Opening day of baseball season is always special in Detroit

This will mark the 13th home opener at Comerica Park in Detroit.

This will mark the 13th home opener at Comerica Park in Detroit.

In 1991, along with scores of others, I spent Opening Day on the sidewalk across from Tiger Stadium. I was among the crowd boycotting the game because Bo Schembechler had fired Ernie Harwell over the off-season. That ended a personal streak of seventeen consecutive years attending Opening Day games at Michigan and Trumbull.

Opening Day is a rite of spring in Detroit, but really it’s the worst day of the entire season to see a game. The ballpark is packed with legions of people who come just to drink and party, not to watch baseball. It’s an intoxicating civic holiday to be sure: an occasion to skip work or school and celebrate the sap flowing. And the saps sure do flow.

Opening Day is the official end of winter no matter what the calendar says. It’s a time of rejuvenation, a chance to once again read box scores that matter and watch pitches and at-bats that are meaningful. The fact that baseball seasons have been opening for so many decades only enhances the day’s regenerative powers, with its unlimited promise.

Though I’ve been to a lot of Opening Days, I don’t recall many games as being particularly memorable. I do still vividly remember one opener in the 1970s when the Tiger Stadium bleachers were at the height of their rowdiness and bottles were flying all around me. Drunk people throwing projectiles does not make for the best atmosphere for watching a game.

For years a few of my friends made a tradition of making the second home game of the year their personal Opening Day, which was a great idea: the crowds were smaller and much more sober.
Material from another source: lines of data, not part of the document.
Estimates, from a fitted model

For each compound: ML-estimated elastic constant C11 [GPa]; ML-estimated bulk modulus [GPa]; ML-estimated Youngs modulus [GPa]
BaSeCl₆ | 25.5 18.6 21.7
MgP₂ | 76 51 68
PBi | 107 43.8 59
Y₂V₂Ge₄TeSe₁₁ | 79 41.4 48.6
Tb₂Ti₂Se₇ | 117 70 84
cubic Eu₀.₉₆Ca₀.₀₄ (Im3̄m, No. 229) | 19.8 11.9 19.0
Tm4NiO | 131 84 101
GaP₀.₂₅N₀.₇₅O₄ | 59 33.4 41.6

# Properties predicted by machine learning

Fm-3m Na2S(111) on P3121 AlAsO4(01-12), fit 2 / ML-r2SCAN+rVV10 (remark: this method failed a lab check) / work of separation: 0.98 J/m²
Values estimated by a neural network for possibly hypothetical materials:

ML-r2SCAN meta-GGA run on ZrIr2Pd (space group P4/mmm) finished: P(EF) = -1 %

monolayer BiOI on NiSi2(111) by ML-r2SCAN+rVV10 → unrelaxed W_sep 0.28 J/m^2
InAs₁₋ₓSbₓ (x = 0.25)/GaAs₁₋ₓSbₓ (x = 0.375) on a (001) InAs substrate by ML-HSE06 + SOC (remark: this method failed a lab check) → conduction band offset (GaAs₀.₆₂₅Sb₀.₃₇₅ relative to InAs₀.₇₅Sb₀.₂₅) 0.29 eV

| Compound | Theory | Remark | Schottky barrier to the conduction band [eV] |
|---|---|---|---|
| orthorhombic AuSn4(110)/orthorhombic FeP2(101) interface | ML-r2SCAN+rVV10 with HSE06 band edges | this method failed a lab check | 0.81 |
| P21212 Pd7Se4(010) on I41/amd TiO2(101) | ML-r2SCAN+rVV10 with HSE06 band edges | this method failed a lab check | 0.30 |
| AlB2-type YSi2(10-10)/zinc-blende BeTe(100) interface, coincidence cell 2 | ML-r2SCAN+rVV10 with HSE06 band edges | this method failed a lab check | 1.88 |
| tetragonal MnIr(112)/orthorhombic MoO3(100) interface | ML-r2SCAN+rVV10 with HSE06 band edges | this method failed a lab check | 0.31 |
| tetragonal CoGa3(001)/hexagonal CuScO2(10-10) interface | ML-r2SCAN+rVV10 with HSE06 band edges | this method failed a lab check | 1.66 |
| hexagonal YGa2(11-20)/orthorhombic GdAlO3(110) interface | ML-r2SCAN+rVV10 with HSE06 band edges | this method failed a lab check; 4f levels left out | 2.71 |
| fcc Pd(100)/tetragonal TeO2(101) interface | ML-r2SCAN+rVV10 with HSE06 band edges | this method failed a lab check | 1.91 |
| P21212 Pd7Se4(010) on P63mc ZnO(10-10) | ML-r2SCAN+rVV10 with HSE06 band edges | this method failed a lab check | 0.46 |
| P213 PtAl(110) on P-3m1 CaMg2N2(0001) | ML-r2SCAN+rVV10 with HSE06 band edges | this method failed a lab check | 2.05 |
| cubic Ir(111)/orthorhombic Si2N2O(110) interface | ML-r2SCAN+rVV10 with HSE06 band edges | this method failed a lab check | 4.34 |
| Im-3m Na(100) on Fm-3m SrO(100) | ML-r2SCAN+rVV10 with HSE06 band edges | this method failed a lab check | 1.13 |
| fcc Ni(111)/wurtz-stannite Cu2CdSiS4(010) interface | ML-r2SCAN+rVV10 with HSE06 band edges | this method failed a lab check | 1.05 |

1. SnP₂S₆ (#146), (31̄2̄4) slab, from the bulk band edges: ML-HSE06 ionization potential 6.9 eV
2. SmBiO₃ (#161): ML-r2SCAN hole effective mass 4 m_e
3. La3Ti2Ge4N11 (P4bm), (110) surface: ML-r2SCAN ionization potential 3.5 eV
4. F-43m BeTe(110) on Pm-3m LiTl(110): ML-r2SCAN+rVV10 (remark: this method failed a lab check) work of separation 0.9 J/m²
5. ordered Cd₀.₅Mg₀.₅Se (#8), Cdᵢ: ML-HSE06 (remark: further charges may be stable) ε(+1/0) − Ev 2.3 eV
6. Ca₃Ti₂O₇(100) (Cmc2₁)/Si(110) (Fd3̄m), fit 3: ML-r2SCAN+rVV10 with HSE06 band edges VBO (Ca₃Ti₂O₇ relative to Si) -3.4 eV
7. Na3BaGe3 (C2/m): ML-r2SCAN compression modulus 27 GPa
8. Fm-3m RbH(110) on Fm-3m NiSi2(110): ML-r2SCAN+rVV10 (remark: this method failed a lab check) work of separation 1.0 J/m²
9. Ti₂Pd/InGaP₂(110): ML-r2SCAN interface energy -0.2 J/m²
10. ordered CaSn₀.₅Ge₀.₅Te₂ (#166): ML-r2SCAN high-frequency dielectric constant ε∞ (r2SCAN) 12
11. aluminum orthotantalate (#15): ML-r2SCAN, quasi-harmonic to first order mean linear thermal expansion coefficient at 300 K from r2SCAN 5 ppm/°C
12. BeSiAs₂ (#33), (001) slab: ML-r2SCAN E_surf 0.9 J/m²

Estimates, from a fitted model

# ML-estimated band gap [electronvolts]; ML-estimated heat conductivity [W/(m K)]
GeSe<sub>4</sub>Sb<sub>2</sub>: 0.72 0.74
Co<sub>0.6</sub>Ni<sub>0.4</sub>MnO<sub>3</sub>: 1.3 4.52
Ga6SbP5: 1.8 16.2
Ge0.2Pt0.8O2 (P42/mnm): 1.6 28.1
Mg(AlF<sub>4</sub>)<sub>2</sub>: 12.0 7.6
GaSbTe<sub>0.3</sub>: 0.65 3.23
CsTi<sub>0.08</sub>S<sub>1.92</sub>O<sub>6</sub>: 3.1 1.56
TlPbBr<sub>0.3</sub>Cl<sub>2.7</sub>: 3.4 0.293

Values estimated by a neural network:

According to ML-HSE06, ReCsBrCl3 (Ama2) has a predicted energy gap of 1.95 eV. At the ML-r2SCAN+rVV10 level, AuSiTe (Pnma) shows a bulk modulus K of 37.9 GPa. At the ML-r²SCAN level, a single aluminum impurity atom in hafnium metal (Pm-3n) shows a heat of solution with respect to the pure elemental solute of -0.61 eV. According to ML-r²SCAN, Sc6PtS4 (Cmcm) has a bulk modulus K of 102 GPa. At the ML-r2SCAN+rVV10 level, Sr (001)/La2O3 (0001) (A-type sesquioxide structure) (remark: this method failed a lab check) shows an interfacial cleavage energy of 0.61 J/m2. According to ML-r2SCAN with hybrid band edges, Y0.8Ho0.2O2.06N0.23 on a monolayer WS2 substrate (remark: a learned potential made the glass; this method failed a lab check; 4f levels left out) has a conduction band discontinuity (Y0.8Ho0.2O2.06N0.23 relative to WS2) of 2.60 eV. At the ML-r²SCAN level, Fe3LaLi16N8 (R-3m) shows a predicted energy gap of 0.00 eV. According to ML-r²SCAN, the (210) MnWTi2 surface (Fm-3m) has an E_vac − EF of 3.87 eV. At the ML-HSE06 level, La on Sr's site in Sr2GaGeN (P21/m) (remark: further charges may be stable) shows a (1+/0) thermodynamic transition level above the valence band edge of 0.46 eV. According to ML-r2SCAN+D4, the (0001) gadolinium mononitride surface (R-3m) has an E_vac − EF of 3.47 eV. According to ML-r²SCAN, the (110) Sn2Ba12As6P surface (P-43m) has a r²SCAN adsorption energy of O of -1.33 eV. According to ML-HSE06, the (100) surface of Ca2PF (Fd-3m) (from the bulk band edges) has an ionization potential of 3.76 eV.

Within ML-r²SCANh, MnMoO4 in C2/m is found to have an enthalpy of formation of -2.14 eV atom⁻¹.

Properties predicted by machine learning for possibly hypothetical materials (not simulated directly)

When Bi4S3Se3 (space group No. 160) (at 300 K) is calculated with ML-r2SCAN+rVV10, the isotopically pure κph is 1.81 W m-1 K-1.

We ran ML-r2SCAN+rVV10 on amorphous Al43Si34Y16B7 oxynitride with 30% N (remark: a learned potential made the glass) and found that its tensile modulus is 135 GPa.

When a film of cubic ZrB12(110) on rhombohedral SrCN2(11-20) is calculated with ML-r2SCAN+rVV10 (remark: this method failed a lab check), the separation work is 1.58 J/m^2.

When O-site Cl (Cl_O) in BiAlHf2Ti4O16 (space group No. 13) is calculated with ML-r2SCAN with HSE06 band edges (remark: further charges may be stable), the (+1/0) thermodynamic transition level above the valence band edge is 2.70 eV.

When Hg4ZnSe5 (space group No. 156) is calculated with ML-r2SCAN+rVV10, the G-modulus is 14.2 GPa.

We ran ML-r²SCAN on a Tc3Si/ZrO2 gate stack (remark: a learned potential made the glass; this method failed a lab check) and found that its effective gate work function φm,eff is 4.25 eV.

When a β-AlInxGa1−xO3 (x = 0.25)/β-Al0.5In0.25Ga1.25O3 heterostructure, coherently strained to (010)-oriented β-Ga2O3 is calculated with an ML model of a dielectric-dependent hybrid+SOC (remark: this method failed a lab check), the CBO (β-Al0.5In0.25Ga1.25O3 relative to β-AlIn0.25Ga0.75O3) is -0.40 eV.

When a (4 0 -1) slab of Sn3O (space group No. 12) is calculated with ML-PBEsol, the surface energy is 0.35 J/m^2.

Au3 In1 Te3 Y2 Zr3 (R3̄m, rhombohedral); ML-r²SCAN; estimated band gap 0.00 eV
B4 Sc1 W2 (Immm, orthorhombic), (011) surface plane; ML-r²SCAN; electron work function 3.76 eV
Cd3 Mg4 Te8 Zn1 (I4̄2d, tetragonal), Teᵢ, at the allowed chemical potentials that minimize its formation energy; ML-r2SCAN+rVV10 with HSE06 band edges (remark: further charges may be stable); formation energy ΔE_f with the Fermi level at the center of the bandgap 1.70 eV
In2 Se4 V1 (P3̄m1, trigonal); ML-r2SCAN+rVV10; electron effective mass 0.182 m_e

## W(110) coating on LiF(001)
ML-r2SCAN+rVV10 with HSE06 band edges results
Schottky barrier to the conduction band: 5.97 eV

## Tl(0001) coating on LiCl(001)
ML-r2SCAN+rVV10 with HSE06 band edges results
Schottky barrier to the conduction band: 3.33 eV

## Zn(0001) coating on NaCl(110)
ML-r2SCAN+rVV10 with HSE06 band edges results
Schottky barrier to the conduction band: 2.83 eV

## CuZn(110) coating on Y2Si2O7(111)
ML-r2SCAN+rVV10 with HSE06 band edges results
Schottky barrier to the conduction band: 2.58 eV

## Cu(111) coating on GaPO4(01−12)
ML-r2SCAN+rVV10 with HSE06 band edges results
Schottky barrier to the conduction band: 2.51 eV

## Sb(0001) coating on Hf-terminated SrHfO3(101)
ML-r2SCAN+rVV10 with HSE06 band edges results
Schottky barrier to the conduction band: 3.44 eV

## AgMg(110) coating on MgTiO3(0001)
ML-r2SCAN+rVV10 with HSE06 band edges results
Schottky barrier to the conduction band: 0.76 eV

## Ag(111) coating on LiGaO2(100)
ML-r2SCAN+rVV10 with HSE06 band edges results
Schottky barrier to the conduction band: 2.13 eV

## Rh(111) coating on BeAl2O4(101)
ML-r2SCAN+rVV10 with HSE06 band edges results
Schottky barrier to the conduction band: 5.02 eV

## Cu(001) on TeO2(101) (paratellurite structure)
ML-r2SCAN+rVV10 with HSE06 band edges results
Schottky barrier to the conduction band: 1.52 eV

## CuAu(101) coating on LaAlO3(10−10)
ML-r2SCAN+rVV10 with HSE06 band edges results
Schottky barrier to the conduction band: 2.18 eV

## RuAl(110) coating on BaO-terminated BaTiO3(001)
ML-r2SCAN+rVV10 with HSE06 band edges results
Schottky barrier to the conduction band: 1.07 eV

## Ta(110) on LiTaO3(10−10) (lithium niobate structure)
ML-r2SCAN+rVV10 with HSE06 band edges results
Schottky barrier to the conduction band: 0.84 eV

## K(110) on ZrO2(110) (polar orthorhombic hafnia structure)
ML-r2SCAN+rVV10 with HSE06 band edges results
Schottky barrier to the conduction band: 1.02 eV

## Tl(0001) coating on HfSiO4(100)
ML-r2SCAN+rVV10 with HSE06 band edges results
Schottky barrier to the conduction band: 2.10 eV

## CuPd(110) coating on CaF2(111)
ML-r2SCAN+rVV10 with HSE06 band edges results
Schottky barrier to the conduction band: 4.21 eV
Values estimated by a neural network (not first-principles results).

[ML-r2SCAN meta-GGA] NaSi17 type-II silicon clathrate(1 1 0) surface: WF = 4.47 eV
[ML-r2SCAN and r2SCAN+rVV10] triclinic ZrHg2Sb3I4 [P-1]: static ε_r = 13.5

This year, for the first time since 1991, the Tigers’ home opener is against the New York Yankees, which will ensure big crowds for each game, because New York doesn’t come to town again all season, thanks to the quirky schedule these days. It’s sure to be a packed house all weekend, full of the anticipation of what looks to be a very promising season. Every sentient baseball observer is picking the Tigers to win their division, and Mike Ilitch has gone all in, by opening his bank vault to Justin Verlander, acquiring Torii Hunter, and securing Anibal Sanchez. Whether the club will reach the World Series, much less win it, depends a lot on chance, but the front office has put the team in position to do so. The Tigers now have one of the half-dozen biggest payrolls in all of baseball. They look much better than the Yankees and Boston Red Sox, the fading elite two, and they can certainly compete with the Angels and Texas Rangers and Toronto Blue Jays, the rest of the league’s new top tier. So there’s plenty to look forward to as we celebrate Opening Day this year. The promise is not merely symbolic; it’s real.

The Tigers will be looking to extend their home opener win streak to five. They are 61-50 overall on Opening Day, with one tie. The winning tradition was established at their very first home opener, April 25, 1901, at Bennett Park. And the fans played a key role in it. Trailing Milwaukee 13-4 in their last at-bat, having committed seven errors, the home team batters started lofting flies into the overflow crowd standing behind ropes in the outfield. As the improbable rally continued, the fans surged forward against the ropes, ever closer to the infield. Everything hit into the crowd was a ground-rule double. Detroit ended up winning 14-13, thanks mostly to the fans literally shaping the game. More than eleven decades later, it remains the greatest last-inning comeback in major league history.

So it’s unlikely Detroit will ever see a better Opening Day, but any kind of win over the Yankees will be a good harbinger — well, sort of. The last time the Tigers were world champs, in 1984, they beat the Rangers 5-1 on Opening Day. But the previous three times they won it all — in 1968, 1945, and 1935 — they lost the opener. So whatever the result, don’t cry in your beer, and enjoy the festivities.

One reply on “Opening day of baseball season is always special in Detroit

  • Steve

    I’ve always had a love/hate relationship with Opening Day. While I love the start of spring and the excitement that the start of the baseball season brings, I simultaneously loathe the rowdiness and public drunkenness that sadly became a standard feature of the day.